WHAT IS EXPECTED:
What does the text below on film certification say on these three points?
1. Whose certificate is the maker or distributor expected to make sure the film has before it is made available to the public?
2. Does the mere display in a shop of the container holding the VCD or DVD amount to public exhibition, to publication within the meaning of Section 52A CR Act, or to both?
3. Are any of the Petitioners end-users or end-viewers of such films?

45. In the context of the present petitions, at the point where a member of the
public, to whom the Petitioners‟ films on DVD or VCD is made available,
plays it on an equipment and views such film, whether in the confines of a
private space or otherwise, prior certification of that film in terms of Section
5-A CG Act would become necessary, since for the purposes of Section 52A
(2) of the CR Act the film is exhibited at that point. If at that point upon
viewing of such film it is found not to display the certificate of the CBFC
under Section 5-A CG Act, then a violation of Section 52A CR Act can be
said to occur. Since the maker or distributor of the film, at the stage of
offering it for sale or otherwise making it available to the public, is aware of
the impending viewing of the film in the above manner, it would be
incumbent on such film maker or distributor, in terms of Section 52A CR
Act read with Section 5-A CG Act, to ensure that the film has the prior
certification of the CBFC. In other words, the maker or the distributor of a
film made available to the public by sale or otherwise is expected to
anticipate the exhibition of such film by such member of the public
subsequently and to ensure therefore that the film bears a certificate under
Section 5-A CG Act. The above legal position is evident from the plain
language and on a contextual interpretation of the relevant provisions of the
CG Act and the CR Act.
Mere display of cover containing DVD not 'public exhibition'
46. This Court is unable to accept the extreme position taken by some of the
learned counsel appearing for the Respondents that the mere display of the
container in a shop amounts to public exhibition of such film. Such an
interpretation will indeed lead to absurd results including certification of
such a shop being fit for „public exhibition‟ by the authority constituted for
that purpose under the relevant rules or statutes of the State governments.
The mere display in a shop of the container containing the VCD or DVD
will not amount to public exhibition. However, it will amount to publication
of such film within the meaning of Section 52A CR Act read with Section 3
and Section 2(ff) of the CR Act. It will amount to offering for sale a DVD
and VCD to the public either for consideration or otherwise. The exhibition
itself may take place at a subsequent point in time. However, when such
exhibition takes place and the film does not bear the certificate under
Section 5-A of the CG Act then the violation of Section 52A(2)(a) CR Act
would stand attracted.
47. It is a moot point whether a person who purchased the film without
verifying the existence of certificate under Section 5-A CG Act would also
be liable when such film is exhibited in the confines of his or her home.
However, none of the Petitioners here are the end-users or end-viewers of
such films. As far as the present Petitioners are concerned having
manufactured and produced such films and having made such films
available to the public, they have „published‟ such films within the meaning
of Section 52A CR Act.

RECORDED INFORMATION:
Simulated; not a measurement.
{"material": "I4/mmm Hf₃Te₂(001) on Fd-3m La₂Zr₂O₇(110)", "family": "metals on semiconductors and insulators", "design": {"substrate": "La2Zr2O7", "film": "Hf3Te2", "fit": 1}, "method": "One abrupt interface between two stoichiometric slabs in vacuum, at 0 K, with the film strained to the substrate. Indices are on the axes of each space group's standard setting. Each crystal was relaxed beforehand in r²SCAN+rVV10 in VASP. The learned potential PET-MAD ranked its faces and endings, and with D3 chose the arrangement, and but for magnetic metals and some other magnets set the film's thinning and inner displacements and each slab's far face, which DFT holds as they are. r²SCAN+rVV10 in our DFT code (PAW, 480 eV, dipole correction) relaxed up to 6 Å on each side of the interface, and the same atoms of each slab alone, for up to three pairs of endings. The values are those of the pair with the highest work of separation less the cost of its two cuts, which is the potential's less what the bare slabs gain in DFT. Band edges are those of the unstrained bulk crystals in HSE06, plus any spin–orbit shift from r²SCAN in VASP, lined up by the atoms' potentials in each slab's middle, and followed to the interface along any field there.", "check_against_measurements": {"summary": "The barriers were compared with published measurements on 249 pairs, whatever face was measured and with a pair's two barriers related by its measured gap, and were 0.45 eV off for electrons and 0.53 for holes (root mean square), with the largest misses on wide gaps. Their differences between two substrates under one metal beat predicting none, though for electrons only narrowly without the gaps of over 5 eV, but those between two metals on one substrate didn't: they were 0.44 eV off against 0.38, though 70% of those measured at 0.2 eV or more had the right sign. The works were compared with those of 62 pairs, mostly from liquid drops on ceramics or glass and then raised by 28% (the median by which the solid metals' calculated surface energies exceed their liquids' measured surface tensions), and were 0.76 J/m² too high on average, most of all on nitrides, SiC and diamond, and their differences were worse than predicting none (1.04 against 0.54 J/m²). The dipole is unchecked. Where two metals' barriers were calculated to differ by 0.65 eV or more, the measured difference was typically a third of that, so a ranking of metals is the calculation's, and may not hold in real contacts. The 25 electron barriers that were calculated at 0.6 eV or less, with 1.5 eV or more for holes, were 0.5 eV too low on average. About a fifth of the library was added after this comparison: most of its magnets, ordered alloys and semimetals, every crystal of over 24 atoms, and those with Pr, Nd or a noble gas. Eleven electron barriers with those metals, seven of them Cr's, were then 0.77 eV off, or 0.43 without Cr on BN, which was 2.2 eV too low. Three more were stopped unfinished.", "properties": {"electron barrier": {"bar": "missed, with an error in a change of substrate of 0.63 eV, against a bar of 0.40 and 1.31 for predicting no change", "least_change_taken_as_resolved": "0.65 eV"}, "hole barrier": {"bar": "missed, with an error in a change of substrate of 0.80 eV, against a bar of 0.40 and 1.71 for predicting no change", "least_change_taken_as_resolved": "0.8 eV"}}, "failed": {"a barrier's change between two metals on one substrate": "an error of 0.44 eV, against a bar of 0.40 and 0.38 for predicting no change", "work of separation": "an error in a change of 1.04 J/m², against a bar of 0.45 and 0.54 for predicting no change"}}, "warnings": ["Nothing tests how far the two crystals would react in time, or whether this interface could be grown. Other faces, endings or oxygen contents can give very different values."], "caution": "Some of these results are doubtful; see the notes after them.", "substrate": {"formula": "La2Zr2O7", "space_group": "Fd-3m", "lattice_lengths_A": [10.784, 10.784, 10.784], "face": "(110)", "cells_in_the_ending": 1, "outer_planes_before_relaxing": "O₂, LaZr at 0.3 Å, O₂ at 0.7 Å, La₂Zr₂O₆ at 2.2 Å (the cut goes through a plane of O₄, and leaves it partly filled, with O₂)", "on_the_relaxed_bare_face": "each element's outermost atom lies at a depth of 0.0 Å for O, 0.2 Å for La and 0.3 Å for Zr", "hse06_gap_eV": 5.55, "r2scan_rvv10_gap_without_spin_orbit_coupling_eV": 4.49, "spin_orbit_coupling_included": true, "bare_ionisation_energy_eV": 6.65, "bare_electron_affinity_eV": 1.1}, "film": {"formula": "Hf3Te2", "space_group": "I4/mmm", "lattice_lengths_A": [3.68, 3.68, 18.276], "face": "(001)", "cells_in_the_ending": 1, "outer_planes_before_relaxing": "Te, Hf at 1.3 Å", "on_the_relaxed_bare_face": "each element's outermost atom lies at a depth of 0.0 Å for Te and 1.3 Å for Hf", "note": "The lattice lengths are the unstrained crystal's, and the bare levels the strained film's.", "bare_work_function_eV": 4.08}, "fit": "6 cells of Hf₃Te₂(001) on 1 of La₂Zr₂O₇(110), with [010] along [1-10], in 82.2 Å² and 170 atoms; the film is strained by +3.6% and −2.3% in the plane and −0.2% along its normal", "values": {"electron_barrier_eV": 3.07, "hole_barrier_eV": 2.48, "work_of_separation_J_per_m2": 0.29, "shortest_distance_across_A": 3.36, "interface_dipole_eV": -0.09}, "standard_errors": {}, "definitions": {"electron_barrier_eV": "The substrate's conduction edge less the Fermi level.", "hole_barrier_eV": "The Fermi level less the substrate's valence edge.", "work_of_separation_J_per_m2": "The energy to part the interface into two relaxed slabs, with the film still strained.", "shortest_distance_across_A": "The shortest distance between an atom of the substrate and one of the film.", "interface_dipole_eV": "How far joining raises the film's levels against the substrate's, from where a common vacuum level puts them."}, "search": ["the learned potential PET-MAD, with D3's dispersion, relaxed 32 placings, and has a work of separation of 0.33 J/m² for this one", "La₂Zr₂O₇ ends, before relaxing and in one cell of its face, in O₂, LaZr at 0.3 Å, O₂ at 0.7 Å, La₂Zr₂O₆ at 2.2 Å (the cut goes through a plane of O₄, and leaves it partly filled, with O₂)", "Hf₃Te₂ ends, before relaxing and in one cell of its face, in Te, Hf at 1.3 Å"], "other_endings": [], "bonding": "shortest distance across 3.36 Å (Te–O, the film's atom first); contacts within 1.17 times their covalent radii and 0.7 Å of both atoms' shortest: Te–La 2.4 per nm² at 3.43–3.68 Å, Te–Zr 2.4 per nm² at 3.57–3.59 Å", "structure": {"cell_A": [[7.625, 0.0, 0.0], [0.0, 10.784, 0.0], [0.0, 0.0, 50.4]], "symbols": "O O La Zr O O La La Zr Zr O O O O O O O O O O La La Zr Zr O O O O La La Zr Zr O O O O O O O O O O La La Zr Zr O O O O La La Zr Zr O O O O O O O O O O La La Zr Zr O O O O La La Zr Zr O O O O O O O O O O La La Zr Zr O O O O La La Zr Zr O O O O O O O O La Zr O O Te Hf Hf Hf Te Te Hf Hf Hf Te Te Hf Hf Hf Te Te Hf Hf Hf Te Te Hf Hf Hf Te Te Hf Hf Hf Te Te Hf Hf Hf Te Te Hf Hf Hf Te Te Hf Hf Hf Te Te Hf Hf Hf Te Te Hf Hf Hf Te Te Hf Hf Hf Te", "substrate_atoms": 110, "positions_from_the_learned_potential_A": [[5.93, 8.13, 6.58], [1.7, 8.14, 6.58], [3.81, 9.62, 6.81], [7.62, 9.26, 6.9], [1.49, 0.01, 7.13], [6.13, 0.01, 7.13], [1.93, 6.74, 8.58], [5.7, 6.74, 8.58], [1.81, 1.2, 8.75], [5.82, 1.2, 8.75], [3.81, 8.34, 8.62], [0.0, 5.55, 8.73], [0.0, 2.13, 8.67], [3.81, 0.68, 8.45], [0.0, 8.57, 8.74], [3.81, 5.23, 8.66], [1.6, 10.75, 10.27], [2.25, 2.71, 10.12], [5.37, 2.71, 10.12], [6.03, 10.75, 10.27], [7.62, 4.05, 10.42], [3.81, 9.31, 10.66], [7.62, 9.36, 10.65], [3.81, 4.12, 10.43], [6.03, 8.11, 10.91], [5.38, 5.39, 10.94], [2.24, 5.39, 10.93], [1.6, 8.11, 10.91], [5.72, 1.35, 12.47], [1.91, 1.35, 12.47], [5.72, 6.74, 12.47], [1.91, 6.74, 12.47], [0.0, 2.7, 12.47], [3.81, 0.0, 12.47], [3.81, 7.63, 12.47], [0.0, 5.85, 12.47], [3.81, 3.16, 12.47], [0.0, 10.32, 12.47], [5.39, 5.39, 14.05], [6.05, 8.09, 14.05], [1.58, 8.09, 14.05], [2.23, 5.39, 14.05], [3.81, 9.44, 14.37], [0.0, 4.04, 14.37], [3.81, 4.04, 14.37], [0.0, 9.44, 14.37], [2.23, 2.7, 14.7], [1.58, 0.0, 14.7], [6.05, 0.0, 14.7], [5.39, 2.7, 14.7], [1.91, 6.74, 16.28], [5.72, 6.74, 16.28], [1.91, 1.35, 16.28], [5.72, 1.35, 16.28], [3.81, 8.09, 16.28], [0.0, 5.39, 16.28], [0.0, 2.23, 16.28], [3.81, 0.46, 16.28], [0.0, 8.55, 16.28], [3.81, 4.93, 16.28], [1.58, 0.0, 17.86], [2.23, 2.7, 17.86], [5.39, 2.7, 17.86], [6.05, 0.0, 17.86], [0.0, 4.04, 18.19], [3.81, 9.44, 18.19], [0.0, 9.44, 18.19], [3.81, 4.04, 18.19], [6.05, 8.09, 18.51], [5.39, 5.39, 18.51], [2.23, 5.39, 18.51], [1.58, 8.09, 18.51], [5.72, 1.35, 20.09], [1.91, 1.35, 20.09], [5.72, 6.74, 20.09], [1.91, 6.74, 20.09], [0.0, 2.7, 20.09], [3.81, 0.0, 20.09], [3.81, 7.63, 20.09], [0.0, 5.85, 20.09], [3.81, 3.16, 20.09], [0.0, 10.32, 20.09], [5.37, 5.39, 21.62], [6.04, 8.11, 21.64], [1.58, 8.11, 21.64], [2.25, 5.39, 21.62], [3.81, 9.3, 21.89], [7.62, 4.05, 22.15], [3.81, 4.11, 22.14], [7.62, 9.37, 21.94], [2.24, 2.72, 22.43], [1.62, 10.75, 22.3], [6.0, 10.75, 22.3], [5.39, 2.72, 22.43], [1.94, 6.74, 23.95], [5.7, 6.74, 23.97], [1.81, 1.21, 23.83], [5.81, 1.2, 23.83], [3.81, 8.3, 23.89], [0.0, 5.52, 23.84], [7.62, 2.15, 23.93], [3.81, 0.79, 24.19], [0.0, 8.57, 23.83], [3.82, 5.21, 23.9], [1.49, 10.74, 25.39], [6.14, 10.74, 25.39], [3.77, 9.59, 25.76], [7.62, 9.22, 25.71], [5.92, 8.08, 25.93], [1.73, 8.1, 25.92], [5.71, 9.31, 43.82], [3.8, 0.32, 42.51], [5.71, 9.31, 40.83], [3.8, 0.33, 39.14], [5.71, 9.31, 37.83], [3.8, 0.33, 34.74], [5.71, 9.31, 33.43], [3.8, 0.34, 31.75], [5.71, 9.3, 30.1], [7.62, 7.5, 28.77], [5.71, 5.72, 43.82], [3.8, 7.51, 42.51], [5.71, 5.72, 40.83], [3.8, 7.51, 39.14], [5.71, 5.72, 37.83], [3.8, 7.52, 34.74], [5.71, 5.72, 33.43], [3.8, 7.5, 31.74], [5.71, 5.71, 30.06], [7.62, 3.92, 28.72], [5.71, 2.12, 43.82], [3.8, 3.92, 42.51], [5.71, 2.12, 40.83], [3.8, 3.92, 39.14], [5.71, 2.12, 37.83], [3.8, 3.92, 34.74], [5.71, 2.12, 33.43], [3.8, 3.92, 31.74], [5.72, 2.14, 30.06], [7.62, 0.33, 28.73], [1.9, 9.31, 43.82], [7.62, 0.32, 42.51], [1.9, 9.31, 40.83], [7.61, 0.33, 39.14], [1.89, 9.31, 37.83], [7.61, 0.33, 34.74], [1.89, 9.31, 33.43], [7.62, 0.33, 31.74], [1.89, 9.3, 30.1], [3.8, 7.5, 28.74], [1.9, 5.72, 43.82], [7.62, 7.51, 42.51], [1.9, 5.72, 40.83], [7.61, 7.51, 39.14], [1.89, 5.72, 37.83], [7.61, 7.52, 34.74], [1.89, 5.72, 33.43], [7.62, 7.5, 31.75], [1.9, 5.71, 30.06], [3.8, 3.92, 28.74], [1.9, 2.12, 43.82], [7.62, 3.92, 42.51], [1.9, 2.12, 40.83], [7.61, 3.92, 39.14], [1.89, 2.12, 37.83], [7.61, 3.92, 34.74], [1.89, 2.12, 33.43], [7.62, 3.93, 31.73], [1.88, 2.14, 30.06], [3.8, 0.36, 28.79]], "relaxed_positions_A": [[5.93, 8.13, 6.58], [1.7, 8.14, 6.58], [3.81, 9.62, 6.81], [7.62, 9.26, 6.9], [1.49, 0.01, 7.13], [6.13, 0.01, 7.13], [1.93, 6.74, 8.58], [5.7, 6.74, 8.58], [1.81, 1.2, 8.75], [5.82, 1.2, 8.75], [3.81, 8.34, 8.62], [0.0, 5.55, 8.73], [0.0, 2.13, 8.67], [3.81, 0.68, 8.45], [0.0, 8.57, 8.74], [3.81, 5.23, 8.66], [1.6, 10.75, 10.27], [2.25, 2.71, 10.12], [5.37, 2.71, 10.12], [6.03, 10.75, 10.27], [7.62, 4.05, 10.42], [3.81, 9.31, 10.66], [7.62, 9.36, 10.65], [3.81, 4.12, 10.43], [6.03, 8.11, 10.91], [5.38, 5.39, 10.94], [2.24, 5.39, 10.93], [1.6, 8.11, 10.91], [5.72, 1.35, 12.47], [1.91, 1.35, 12.47], [5.72, 6.74, 12.47], [1.91, 6.74, 12.47], [0.0, 2.7, 12.47], [3.81, 0.0, 12.47], [3.81, 7.63, 12.47], [0.0, 5.85, 12.47], [3.81, 3.16, 12.47], [0.0, 10.32, 12.47], [5.39, 5.39, 14.05], [6.05, 8.09, 14.05], [1.58, 8.09, 14.05], [2.23, 5.39, 14.05], [3.81, 9.44, 14.37], [0.0, 4.04, 14.37], [3.81, 4.04, 14.37], [0.0, 9.44, 14.37], [2.23, 2.7, 14.7], [1.58, 0.0, 14.7], [6.05, 0.0, 14.7], [5.39, 2.7, 14.7], [1.91, 6.74, 16.28], [5.72, 6.74, 16.28], [1.91, 1.35, 16.28], [5.72, 1.35, 16.28], [3.81, 8.09, 16.28], [0.0, 5.39, 16.28], [0.0, 2.23, 16.28], [3.81, 0.46, 16.28], [0.0, 8.55, 16.28], [3.81, 4.93, 16.28], [1.58, 0.0, 17.86], [2.23, 2.7, 17.86], [5.39, 2.7, 17.86], [6.05, 0.0, 17.86], [0.0, 4.04, 18.19], [3.81, 9.44, 18.19], [0.0, 9.44, 18.19], [3.81, 4.04, 18.19], [6.05, 8.09, 18.51], [5.39, 5.39, 18.51], [2.23, 5.39, 18.51], [1.58, 8.09, 18.51], [5.72, 1.35, 20.09], [1.91, 1.35, 20.09], [5.72, 6.74, 20.09], [1.91, 6.74, 20.09], [0.0, 2.7, 20.09], [3.81, 0.0, 20.09], [3.81, 7.63, 20.09], [0.0, 5.85, 20.09], [3.81, 3.16, 20.09], [0.0, 10.32, 20.09], [5.38, 5.39, 21.65], [6.04, 8.1, 21.65], [1.59, 8.1, 21.65], [2.24, 5.39, 21.65], [3.81, 9.32, 21.9], [7.62, 4.05, 22.14], [3.81, 4.11, 22.13], [7.63, 9.37, 21.92], [2.24, 2.71, 22.43], [1.61, 10.74, 22.3], [6.02, 10.74, 22.3], [5.38, 2.71, 22.43], [1.93, 6.72, 23.96], [5.7, 6.72, 23.96], [1.81, 1.21, 23.82], [5.81, 1.21, 23.82], [3.81, 8.26, 23.91], [-0.0, 5.5, 23.88], [7.62, 2.14, 23.91], [3.81, 0.71, 24.13], [-0.0, 8.56, 23.83], [3.81, 5.17, 23.92], [1.49, 10.78, 25.42], [6.14, 10.78, 25.42], [3.81, 9.59, 25.74], [7.62, 9.25, 25.67], [5.91, 8.13, 25.96], [1.71, 8.13, 25.96], [5.72, 9.3, 43.87], [3.81, 0.32, 42.55], [5.72, 9.3, 40.87], [3.81, 0.32, 39.18], [5.71, 9.3, 37.87], [3.8, 0.32, 34.78], [5.71, 9.3, 33.47], [3.81, 0.32, 31.78], [5.72, 9.29, 30.1], [7.62, 7.49, 28.78], [5.72, 5.71, 43.87], [3.81, 7.51, 42.55], [5.72, 5.71, 40.87], [3.81, 7.51, 39.18], [5.71, 5.71, 37.87], [3.8, 7.51, 34.78], [5.71, 5.71, 33.47], [3.81, 7.51, 31.77], [5.71, 5.71, 30.09], [7.62, 3.92, 28.74], [5.72, 2.11, 43.87], [3.81, 3.91, 42.55], [5.72, 2.11, 40.87], [3.81, 3.91, 39.18], [5.71, 2.12, 37.87], [3.8, 3.91, 34.78], [5.71, 2.12, 33.47], [3.81, 3.9, 31.76], [5.73, 2.13, 30.09], [7.62, 0.32, 28.74], [1.9, 9.3, 43.87], [7.62, 0.32, 42.55], [1.9, 9.3, 40.87], [7.62, 0.32, 39.18], [1.9, 9.3, 37.87], [7.62, 0.32, 34.78], [1.9, 9.3, 33.47], [7.62, 0.31, 31.77], [1.89, 9.29, 30.1], [3.81, 7.5, 28.76], [1.9, 5.71, 43.87], [7.62, 7.51, 42.55], [1.9, 5.71, 40.87], [7.62, 7.51, 39.18], [1.9, 5.71, 37.87], [7.62, 7.51, 34.78], [1.9, 5.71, 33.47], [7.62, 7.5, 31.78], [1.9, 5.71, 30.09], [3.81, 3.91, 28.74], [1.9, 2.11, 43.87], [7.62, 3.91, 42.55], [1.9, 2.11, 40.87], [7.62, 3.91, 39.18], [1.9, 2.12, 37.87], [7.62, 3.91, 34.78], [1.9, 2.12, 33.47], [7.62, 3.92, 31.77], [1.89, 2.13, 30.09], [3.81, 0.35, 28.8]], "largest_force_eV_per_A": 0.01}, "notes_on_the_results": {"known_limit": "Against measurements of liquid metals on crystals with a gap, this method's works of separation did worse than predicting no change. They are those of ideal, clean faces, and can be many times the measured ones, above all on diamond, SiC and nitrides. Our DFT code often warns that a k-mesh, which is shifted off Γ, lacks the crystal's symmetry. For 107 bulk crystals with that warning, the HSE06 gaps were within 0.1 eV of VASP's. Its effect on the slabs is untested. ", "warnings": ["La₂Zr₂O₇'s bare levels, and so the dipole, are those of its partly filled plane, and may be far from a real surface's. So may the line-up, where the crystals hardly bond."]}, "run_times": ["structure search with the learned potential PET-MAD and D3 (170 atoms): 289 s on 16 vCPUs (Intel Xeon).", "r²SCAN+rVV10 potentials and edges of a bulk crystal in our DFT code (22 atoms): 9 s on 16 vCPUs (AMD EPYC).", "HSE06 band edges of a bulk crystal in our DFT code (22 atoms): 13 s on 60 vCPUs (AMD EPYC).", "r²SCAN+rVV10 relaxation of a slab in our DFT code, 3 runs (60 to 170 atoms): 43 to 953 s each on 16 vCPUs (Intel Xeon).", "r²SCAN+rVV10 single point of a slab in our DFT code (170 atoms): 277 s on 60 vCPUs (AMD EPYC).", "r²SCAN+rVV10 single point of a slab in our DFT code, 2 runs (60 to 110 atoms): 47 to 111 s each on 16 vCPUs (AMD EPYC, Intel Xeon)."]}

YOUR SOLUTION:
1. The certificate of the CBFC, under Section 5-A CG Act.
2. Only to publication; it does not amount to public exhibition.
3. No, none of them are.